The molecular mechanics force field is a computational model for describing the potential energy surface for all the possible movements of atoms within a molecule. In some respects, it is similar to the familiar hand-held molecular models, but it is much more sophisticated. Force fields have been parameterized, or fit, to give excellent geometries, relative conformational energies, heats of formation, crystal packing arrangements, and even transition state structures and reactivities.
The major distinction between the molecular mechanics method used in this experiment and quantum mechanics is that molecular mechanics does not consider the electrons in the molecule explicitly. Molecular mechanics treats the atoms and their associated electrons as units interconnected by the potential functions that we have described. On the other hand, quantum mechanics is very much concerned with the three dimensional distribution of electrons around the nuclei. With molecular mechanics, steric hindrance, conformation, bond angle deformation, etc., can be addressed in a quantitative manner. This approach supplants many of the hand-waving arguments based upon hand-held models that one typically finds in the classroom.
Because small changes in structure can lead to large changes in total energy, calculations to determine optimum geometry are iterative. The energy and its first derivative with respect to all geometrical coordinates are calculated for the starting geometry, and this information is then used to project a new geometry. The process needs to continue until the optimized geometry (with the lowest energy) is reached.
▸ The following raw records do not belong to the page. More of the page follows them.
Relaxed surfaces of TiSi (Pnma)

Miller indices refer to the conventional cell with roughly a = 6.5 Å, b = 3.6 Å, c = 5.0 Å. A slab's termination, or an adsorbate's site, needn't be the most stable one. Unless it was free, the lattice is the bulk crystal's, which may come from another functional.

A (001) slab (8 Si and 8 Ti atoms), relaxed in RPBE:
16
Lattice="3.6703 0 0 0 6.5864 0 0 0 23.487" pbc="T T F"
Si 2.753 3.476 7.397
Ti 0.918 5.179 7.524
Si 2.753 0.264 8.327
Ti 0.918 2.157 8.618
Ti 2.753 4.459 9.888
Si 0.918 6.295 9.947
Ti 2.753 1.164 11.048
Si 0.918 3.007 11.023
Ti 0.918 5.423 12.439
Si 2.753 3.579 12.464
Si 2.753 0.292 13.54
Ti 0.918 2.127 13.599
Ti 2.753 4.429 14.869
Si 0.918 6.322 15.16
Ti 2.753 1.407 15.963
Si 0.918 3.11 16.09

A (001) slab with H added as an adsorbate (1 H, 16 Si and 16 Ti atoms), relaxed in RPBE with the first 16 atoms held:
33
Lattice="-7.3405 0 0 -3.6703 -6.5864 0 0 0 23.487" pbc="T T F"
Si -8.258 -3.11 6.147
Si -4.588 -3.11 6.147
Ti -6.423 -1.407 6.274
Ti -2.753 -1.407 6.274
Si -8.258 -6.322 7.077
Si -4.588 -6.322 7.077
Ti -6.423 -4.429 7.368
Ti -2.753 -4.429 7.368
Ti -8.258 -2.127 8.638
Ti -4.588 -2.127 8.638
Si -6.423 -0.292 8.697
Si -2.753 -0.292 8.697
Ti -8.258 -5.423 9.798
Ti -4.588 -5.423 9.798
Si -6.423 -3.579 9.773
Si -2.753 -3.579 9.773
Si -8.259 -3.011 11.215
Si -4.587 -3.011 11.215
Ti -6.423 -1.163 11.179
Ti -2.753 -1.173 11.201
Si -8.246 -6.294 12.286
Si -4.601 -6.294 12.286
Ti -6.423 -4.454 12.36
Ti -2.753 -4.469 12.361
Ti -8.208 -2.145 13.614
Ti -4.638 -2.145 13.614
Si -6.423 -0.264 13.851
Si -2.753 -0.258 13.948
Ti -8.307 -5.17 14.719
Ti -4.538 -5.171 14.719
Si -2.753 -3.35 14.766
Si -6.423 -3.507 14.858
H -2.755 -4.751 15.743

A (001) slab with H added as an adsorbate (1 H, 16 Si and 16 Ti atoms), relaxed in RPBE with the first 16 atoms held:
33
Lattice="-7.3405 0 0 -3.6703 -6.5864 0 0 0 23.487" pbc="T T F"
Si -8.258 -3.11 6.147
Si -4.588 -3.11 6.147
Ti -6.423 -1.407 6.274
Ti -2.753 -1.407 6.274
Si -8.258 -6.322 7.077
Si -4.588 -6.322 7.077
Ti -6.423 -4.429 7.368
Ti -2.753 -4.429 7.368
Ti -8.258 -2.127 8.638
Ti -4.588 -2.127 8.638
Si -6.423 -0.292 8.697
Si -2.753 -0.292 8.697
Ti -8.258 -5.423 9.798
Ti -4.588 -5.423 9.798
Si -6.423 -3.579 9.773
Si -2.753 -3.579 9.773
Si -8.258 -3.018 11.218
Ti -6.432 -1.17 11.162
Ti -2.744 -1.17 11.162
Si -4.588 -2.988 11.274
Si -4.588 -6.297 12.246
Si -8.258 -6.321 12.304
Ti -6.424 -4.472 12.337
Ti -2.752 -4.472 12.337
Ti -8.258 -2.204 13.627
Ti -4.588 -2.102 13.766
Si -6.489 -0.286 13.845
Si -2.687 -0.286 13.845
Ti -4.588 -5.201 14.699
Ti -8.258 -5.367 14.758
Si -6.459 -3.549 14.852
Si -2.717 -3.549 14.852
H -4.588 -0.726 15.243

A (001) slab with Cl added as an adsorbate (1 Cl, 16 Si and 16 Ti atoms), relaxed in RPBE with the first 16 atoms held:
33
Lattice="-7.3405 0 0 -3.6703 -6.5864 0 0 0 23.487" pbc="T T F"
Si -8.258 -3.11 6.147
Si -4.588 -3.11 6.147
Ti -6.423 -1.407 6.274
Ti -2.753 -1.407 6.274
Si -8.258 -6.322 7.077
Si -4.588 -6.322 7.077
Ti -6.423 -4.429 7.368
Ti -2.753 -4.429 7.368
Ti -8.258 -2.127 8.638
Ti -4.588 -2.127 8.638
Si -6.423 -0.292 8.697
Si -2.753 -0.292 8.697
Ti -8.258 -5.423 9.798
Ti -4.588 -5.423 9.798
Si -6.423 -3.579 9.773
Si -2.753 -3.579 9.773
Si -8.258 -3.007 11.222
Si -4.588 -3.003 11.224
Ti -6.416 -1.162 11.181
Ti -2.76 -1.162 11.181
Si -8.258 -6.294 12.333
Si -4.588 -6.299 12.276
Ti -6.41 -4.463 12.334
Ti -2.766 -4.463 12.334
Ti -8.258 -2.173 13.63
Ti -4.588 -2.178 13.651
Si -6.434 -0.273 13.863
Si -2.742 -0.273 13.863
Ti -4.588 -5.196 14.719
Si -6.438 -3.518 14.813
Si -2.738 -3.518 14.813
Ti -8.258 -5.302 14.96
Cl -8.258 -6.081 17.079

A (001) slab with Cl added as an adsorbate (1 Cl, 16 Si and 16 Ti atoms), relaxed in RPBE with the first 16 atoms held:
33
Lattice="-7.3405 0 0 -3.6703 -6.5864 0 0 0 23.487" pbc="T T F"
Si -8.258 -3.11 6.147
Si -4.588 -3.11 6.147
Ti -6.423 -1.407 6.274
Ti -2.753 -1.407 6.274
Si -8.258 -6.322 7.077
Si -4.588 -6.322 7.077
Ti -6.423 -4.429 7.368
Ti -2.753 -4.429 7.368
Ti -8.258 -2.127 8.638
Ti -4.588 -2.127 8.638
Si -6.423 -0.292 8.697
Si -2.753 -0.292 8.697
Ti -8.258 -5.423 9.798
Ti -4.588 -5.423 9.798
Si -6.423 -3.579 9.773
Si -2.753 -3.579 9.773
Si -8.26 -3.005 11.222
Si -4.586 -3.005 11.222
Ti -6.423 -1.154 11.159
Ti -2.753 -1.167 11.193
Si -8.231 -6.293 12.308
Si -4.615 -6.293 12.308
Ti -2.753 -4.487 12.324
Ti -6.423 -4.439 12.359
Ti -8.188 -2.178 13.635
Ti -4.658 -2.178 13.635
Si -6.423 -0.293 13.734
Si -2.753 -0.241 13.958
Si -2.753 -3.395 14.679
Ti -8.402 -5.263 14.883
Ti -4.444 -5.263 14.883
Si -6.423 -3.62 14.88
Cl -10.093 -5.808 16.749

Geometry optimization does not guarantee that the final structure has a lower energy than any other structure of the same molecular formula. All that it guarantees is a local minimum, that is, a geometry with an energy lower than that of any similar geometry.
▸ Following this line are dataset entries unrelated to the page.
Relaxed structures from a DFT study of Ti at the Σ3 (111)[1-10] symmetric tilt grain boundary (coherent twin) in fcc Ir

They can include metastable forms and reference structures, such as a clean host or a free molecule. Learned potentials proposed many of the starting structures, and made any amorphous part.

A bicrystal and its third vector (Ir143Ti), relaxed in r2SCAN:
144
Lattice="8.1564 -4.7091 0 8.1564 4.7091 0 0.0001 0 26.6402" pbc="T T T"
Ir 6.119 -3.533 0
Ir 8.838 -3.532 -0.002
Ir 2.04 -1.176 0
Ir 4.759 -1.177 0
Ir 7.48 -1.179 0
Ir 10.197 -1.179 -0.002
Ir 12.914 -1.178 0
Ir 3.399 1.177 -0.002
Ir 6.118 1.176 0
Ir 8.837 1.176 0
Ir 11.555 1.176 0
Ir 7.478 3.532 0
Ir 6.118 -1.962 2.227
Ir 8.838 -1.963 2.229
Ir 11.555 -1.963 2.229
Ir 2.04 0.393 2.229
Ir 4.762 0.39 2.231
Ir 7.477 0.392 2.227
Ir 10.197 0.395 2.231
Ir 12.916 0.392 2.227
Ir 15.632 0.39 2.231
Ir 6.119 2.747 2.227
Ir 8.838 2.746 2.227
Ir 11.555 2.746 2.227
Ir 4.759 -2.748 4.437
Ir 7.478 -2.748 4.433
Ir 10.197 -2.748 4.442
Ir 0.681 -0.392 4.433
Ir 3.4 -0.392 4.433
Ir 6.12 -0.394 4.44
Ir 8.838 -0.393 4.433
Ir 11.555 -0.393 4.433
Ir 14.273 -0.394 4.44
Ir 4.759 1.961 4.433
Ir 7.478 1.962 4.437
Ir 10.197 1.964 4.44
Ir 7.468 -1.172 6.641
Ir 12.926 -1.172 6.641
Ir 10.197 3.519 6.642
Ir 6.122 -3.53 6.662
Ir 8.84 -3.531 6.663
Ir 4.755 -1.176 6.662
Ir 10.197 -1.181 6.663
Ir 3.397 1.178 6.663
Ir 6.115 1.18 6.662
Ir 8.837 1.172 6.662
Ir 11.557 1.172 6.662
Ir 7.482 3.533 6.662
Ir 7.482 -4.315 8.89
Ir 6.12 -1.96 8.887
Ir 8.844 -1.967 8.891
Ir 11.55 -1.967 8.891
Ir 2.04 0.399 8.891
Ir 4.755 0.394 8.89
Ir 7.477 0.39 8.887
Ir 10.197 0.387 8.89
Ir 12.917 0.39 8.887
Ir 6.118 2.749 8.887
Ir 8.84 2.746 8.887
Ir 11.554 2.746 8.887
Ir 4.759 -2.748 11.091
Ir 7.503 -2.748 11.092
Ti 10.197 -2.748 11.129
Ir 0.694 -0.372 11.093
Ir 3.387 -0.372 11.092
Ir 6.119 -0.394 11.092
Ir 8.85 -0.415 11.093
Ir 11.544 -0.415 11.092
Ir 14.274 -0.394 11.092
Ir 4.734 1.962 11.093
Ir 7.478 1.961 11.091
Ir 10.197 1.962 11.092
Ir 6.118 -3.532 13.317
Ir 8.827 -3.539 13.313
Ir 2.041 -1.175 13.317
Ir 4.759 -1.179 13.317
Ir 7.481 -1.18 13.317
Ir 10.197 -1.166 13.313
Ir 12.913 -1.18 13.317
Ir 3.411 1.17 13.313
Ir 6.119 1.177 13.317
Ir 8.837 1.177 13.317
Ir 11.557 1.176 13.317
Ir 7.478 3.53 13.317
Ir 4.759 -2.748 15.549
Ir 10.197 -2.748 15.531
Ir 7.478 1.961 15.549
Ir 7.477 -2.742 15.551
Ir 3.396 -0.397 15.551
Ir 6.117 -0.393 15.551
Ir 8.832 -0.395 15.551
Ir 11.562 -0.395 15.551
Ir 14.276 -0.393 15.551
Ir 4.761 1.967 15.551
Ir 10.197 1.96 15.551
Ir 8.841 4.312 15.551
Ir 7.48 -4.316 17.757
Ir 6.118 -1.962 17.758
Ir 8.839 -1.964 17.753
Ir 11.555 -1.964 17.753
Ir 2.04 0.393 17.753
Ir 4.757 0.393 17.757
Ir 7.477 0.391 17.758
Ir 10.197 0.39 17.757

Your task in this exercise is to determine the relative concentrations of the two chair conformers of cis-1-bromo-2-methylcyclohexane and one other disubstituted cyclohexane of your choosing.
Part One
Start Spartan. Open a new file in order to begin building your molecule. Choose cyclohexane from the rings drop-down menu. Add the substituents by using the buttons on the panel at the right. When you are finished building the molecule, click on the "V" button at the top of the screen. This step will move you into the part of the program where you can carry out calculations.
Under the "Setup" menu, choose Calculations. Use the menu boxes to do an equilibrium geometry calculation using a molecular mechanics calculation with the MMFF force field option. When you submit the calculation, you'll be asked to save the file. You should save it to your network space or a thumb drive. The calculation will not take much time. When it finishes, you should look at the results by choosing Output (under the "Display" menu). Record the energy from the final cycle shown. The numerical value is reported without units. The units are kcal/mol.
Repeat the building and calculation process, changing the substituents so that those which were axial become equatorial and vice versa.
Part Two
Repeat the entire process, using a 1,3 or 1,4 disubstituted cyclohexane of your choice.
Determine ΔG for the "reaction" of flipping between the two chair conformers of cis-1-bromo-2-methylcyclohexane that you built. Determine the equilibrium constant K using equation 1. Assume that T is room temperature, 25 oC or 298 K.
ΔG = -RT ln K (1)
R = 8.315 J/mol K = 34.76 cal/mol K
Finally, determine the percent composition of the sample from the equilibrium constant you found. Be aware that the Spartan results are reported in kcal. You will need to pay attention to units, converting between kcal and Joules.
Repeat these steps for the second disubstituted compound that you chose.